--- What you need to do ---
List every date in the thread on CSB processing below, together with the time given beside it, in order of appearance and in the format the thread uses.

I have a problem with commit messages where one says we'll be processing 
CSB directly from hard irq, while another says we'll always use the tasklet.

It is very hard to review it like this since I cannot rely on the high 
level narrative for a little bit of help. To help me figure out what is 
needed in this latest incarnation, and what perhaps isn't. And we 
shouldn't really do it like this in general (have inconsistent commit 
messages).

Regards,

Tvrtko
Chris Wilson June 4, 2018, 10:12 a.m. UTC | #4
Quoting Tvrtko Ursulin (2018-06-04 10:25:46)
> 
> On 01/06/2018 15:07, Chris Wilson wrote:
> > Quoting Tvrtko Ursulin (2018-06-01 15:02:38)
> >>
> >> On 31/05/2018 19:51, Chris Wilson wrote:
> >>> In the next patch, we will begin processing the CSB from inside the
> >>> interrupt handler. This means that updating the execlists->port[] will
> >>
> >> The message that we will be processing CSB from irq handler, here and in
> >> following patch 5/11, doesn't seem to be true. So why is this needed?
> >> Why not just drop some patches from the series?
> > 
> > It will still be called from irq context; as submit_request is called
> > from irq context. Hence we still require irqsafe variants.
> 
> submit_request is already called from irqoff contexts so I don't get it.

--- Extracted data ---
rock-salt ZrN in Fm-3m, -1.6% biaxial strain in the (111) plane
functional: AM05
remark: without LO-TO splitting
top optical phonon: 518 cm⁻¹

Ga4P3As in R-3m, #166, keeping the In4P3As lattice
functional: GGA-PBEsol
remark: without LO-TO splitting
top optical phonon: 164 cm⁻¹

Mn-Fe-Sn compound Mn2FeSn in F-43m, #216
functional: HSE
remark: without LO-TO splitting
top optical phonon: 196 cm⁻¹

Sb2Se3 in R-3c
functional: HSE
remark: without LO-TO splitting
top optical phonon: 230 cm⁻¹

==

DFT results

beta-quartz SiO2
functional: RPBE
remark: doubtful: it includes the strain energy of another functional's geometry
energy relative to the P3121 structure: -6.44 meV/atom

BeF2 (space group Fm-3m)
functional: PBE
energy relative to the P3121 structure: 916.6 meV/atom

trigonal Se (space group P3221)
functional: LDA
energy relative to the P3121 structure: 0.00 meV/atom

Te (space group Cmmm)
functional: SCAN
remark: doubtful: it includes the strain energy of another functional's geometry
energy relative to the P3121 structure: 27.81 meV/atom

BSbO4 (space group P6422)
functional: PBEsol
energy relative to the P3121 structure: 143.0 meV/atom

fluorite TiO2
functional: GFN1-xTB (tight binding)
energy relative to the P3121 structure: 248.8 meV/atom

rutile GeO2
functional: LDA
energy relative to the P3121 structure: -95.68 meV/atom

--- Solution for this exercise ---
- June 4, 2018, 10:12 a.m. UTC
- 2018-06-04 10:25:46
- 01/06/2018 15:07
- 2018-06-01 15:02:38
- 31/05/2018 19:51